Earlier this year, Devon Energy (NYSE:DVN) unveiled its intention to become a 100% U.S.-focused oil growth company. As a result, it aimed to sell the rest of its Canadian assets as well as its gassier properties in the U.S. so it could give its four oil-focused shale positions its undivided attention. That strategy shift is already paying dividends, which was the focus of the energy company's third-quarter conference call.
The third-quarter highlight reel
Devon's CEO, Dave Hager, discussed the company's strategic progress on the call, stating that "the third quarter was another one of exceptional execution for Devon across all aspects of our business." He continued:
The bold strategy we announced earlier this year to transform to a high-quality, multi-basin U.S. oil company is working and it is working quite well. By sharpening our focus on our very best U.S. oil assets, the operating teams at Devon are delivering results that are exceeding production (expectations), capital efficiency, and cost-reduction targets by a wide margin. This trend of excellence is now well established over multiple quarters and evidenced by several noteworthy accomplishments year to date.
He then ran through several of them on the call. First, he said the company is earning high returns on the money it's investing in new wells.
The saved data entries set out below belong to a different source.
| compound | symmetry | method | E_form [eV atom⁻¹] |
|---|---|---|---|
| ordered W₀.₅Mo₀.₅Si₂ | P4/mmm | r²SCAN+rVV10 | -0.41 |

r2SCAN+rVV10 run on La7AsBr12 (R-3) finished: average volume of lanthanum atoms by Bader partitioning = 24.1 Å3, average volume of arsenic atoms by Bader partitioning = 33.5 Å3, average volume of bromine atoms by Bader partitioning = 40.0 Å3
r2SCAN run on Ti₂AuSn (P4/mmm) finished: zz component of the Ti electric-field-gradient tensor in its principal axis system = -2.27 ×10²¹ V/m², asymmetry parameter of the electric field gradient at Ti = 0.54, magnitude of the Ti quadrupole coupling constant = 13.6 MHz, maximum titanium nuclear quadrupole resonance (NQR) frequency = 2.82 MHz, zz component of the Sn electric-field-gradient tensor in its principal axis system = -17.1 ×10²¹ V/m², asymmetry parameter of the electric field gradient at Sn = 0.00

Computed values

According to r²SCAN + Landauer transport, the Σ3 (22-1)/(001)[1-10] asymmetric tilt grain boundary in CsCl-type NiAl (remark: this method missed its lab check on pure metals' clean boundaries) has a Sharvin-corrected specific resistance of 0.736 fΩ m², a mean electron reflection probability for incidence from the (221̄) grain of 45.0 %, a mean electron reflection probability for incidence from the (001) grain of 40.8 % and a Landauer conductance per unit area of 0.5830 ×10¹⁵ S/m². At the PBEsol + Landauer transport level, the Σ33 (714)[11-2] symmetric tilt grain boundary in bcc Ta (remark: the same calculation in r2SCAN missed its lab check) shows a Sharvin-corrected specific resistance of 0.999 fΩ m², a mean reflection coefficient for electrons of 64.0 % and a Landauer conductance per unit area of 0.6406 ×10¹⁵ S/m².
{"compound": "W2MoSi6 (tungsten molybdenum silicide)", "space_group": "#21", "system": "+1% biaxial strain in the (001) plane", "method": "PET-OMat-S (machine-learned potential)", "strain energy [meV atom⁻¹]": 2.753, "mean in-plane stress (negative in compression) [GPa]": 3.173}
{"compound": "Pb5S4Se", "space_group": "#12", "system": "+1.5% biaxial strain in the (001) plane", "method": "LDA", "strain energy [meV atom⁻¹]": 3.991, "mean in-plane stress (negative in compression) [GPa]": 1.678}
{"compound": "As4Ga5P", "space_group": "#160", "system": "+1% biaxial strain in the (0001) plane, other dimensions held", "method": "PBE", "strain energy [meV atom⁻¹]": 2.027, "mean in-plane stress (negative in compression) [GPa]": 1.542}
{"compound": "NaY2CuS4 (sodium yttrium copper sulfide)", "space_group": "#63", "system": "+1.5% uniaxial strain along [001]", "method": "PBEsol", "strain energy [meV atom⁻¹]": 1.231, "tension-positive uniaxial stress [GPa]": 1.262}
{"compound": "Nb-Mn-Co-Al compound NbMnCoAl", "space_group": "#216", "system": "-0.5% biaxial strain in the (001) plane", "method": "r²SCAN", "strain energy [meV atom⁻¹]": 0.885, "mean in-plane stress (negative in compression) [GPa]": -2.209}
{"compound": "Y2TaNbO8 (yttrium tantalum niobium oxide)", "space_group": "#5", "system": "+1.5% uniaxial strain along [010]", "method": "r²SCAN", "strain energy [meV atom⁻¹]": 1.711, "tension-positive uniaxial stress [GPa]": 3.021}
{"compound": "Zn2SnSiO6", "space_group": "R3", "system": "+3% biaxial strain in the (11-20) plane", "method": "PET-MAD-S 1.6 (machine-learned potential)", "strain energy [meV atom⁻¹]": 20.00, "mean in-plane stress (negative in compression) [GPa]": 10.38}
{"compound": "CuAlC2O6", "space_group": "R-3", "system": "-0.75% biaxial strain in the (0001) plane", "method": "r²SCAN", "strain energy [meV atom⁻¹]": 0.962, "mean in-plane stress (negative in compression) [GPa]": -2.282}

He pointed out that the "fully burdened rate of return on our capital program has exceeded 25%, and the cash return on total capital employed is also strong trending well above 20%." He also said that the company "acted with a sense of urgency" to reduce costs. As a result, it's on track to achieve 80% of its cost-savings target by year-end. Because of these factors, Devon has produced a gusher of cash flow. Add in asset sales, and it's "now on track to generate more than $3 billion of excess cash this year."
Finally, he concluded by stating: "With this abundant cash flow, we are delivering on our promise to reduce leverage and return capital to shareholders. Our balance sheet is exceptionally strong at 1 times net debt to EBITDA, we have increased our dividend by 13%, and [we] are on track to reduce our share count approximately 30% by year-end." That's a remarkable accomplishment, as Devon now has one of the best balance sheets in the sector, even as it has returned an industry-leading amount of cash to its shareholders.
More good things to come
Devon's success in 2019 sets it up to thrive in the coming years. The company now has significantly more financial flexibility, which puts it into a position to prosper at lower oil prices.
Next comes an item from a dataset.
Simulation summary

1. Cu<sub>2</sub>SnBi (P-6m2): DFT (PBEsol) (remark: doubtful) average Fermi velocity 8.408 10⁵ m/s
2. SnGe3SeSTe2 (Pm, #6): DFT (PBEsol) (remark: doubtful: it includes the strain energy of another functional's geometry) mixing energy relative to SnGe<sub>3</sub>Se<sub>2</sub>Te<sub>2</sub> and SnGe<sub>3</sub>S<sub>2</sub>Te<sub>2</sub> in the Pm structure 1.616 meV per atom
3. ordered Ge<sub>0.25</sub>Si<sub>0.75</sub> (P3m1), neutral Ge vacancy (V<sub>Ge</sub>) (site 3 of 4), 48-atom supercell: DFT (PBE) (remark: doubtful) M<sub>tot</sub> per cell 0.218 μ_B, largest local magnetic moment (spin contribution) 0.026 μ_B
4. Na<sub>3</sub>Ag<sub>2</sub>Cl<sub>5</sub>(010) slab (Immm), 8.3 Å thin film: DFT (r2SCAN) γ<sub>surf</sub> 0.21 J m⁻²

That's clear in its preliminary plan for 2020. It currently expects to spend between $1.7 billion and $1.9 billion on developing its oil-rich shale assets next year, which should fuel 7% to 9% oil production growth in those regions. Furthermore, it only needs oil to average about $48 a barrel to finance that plan, which sets it up to generate significant free cash at the current price. If crude is around $55 a barrel next year -- a bit below the current level of $58 --, it can produce $400 million in excess cash after funding its capital program and dividend. That's enough money to repurchase another 4.5% of its stock at its recent trading price. Oil growth on a per-share basis would "jump into the mid-to-high teens" as a result, according to Hager. Meanwhile, if oil prices trend higher next year, it will generate even more cash, which it could use to repurchase additional shares.
Devon's plan also has lots of downside protection, given its low breakeven level. If crude prices plunge, it could pull back spending and grow at a slower rate. Add in its top-notch balance sheet, and it can easily handle whatever happens next in the oil market.
The market has yet to realize Devon's success
Devon's bold strategy shift is delivering results. However, the market hasn't given the company any credit for its success, considering its stock has barely budged this year. So it could produce significant gains as its plan keeps paying dividends, which makes it an oil stock to keep an eye on over the coming year.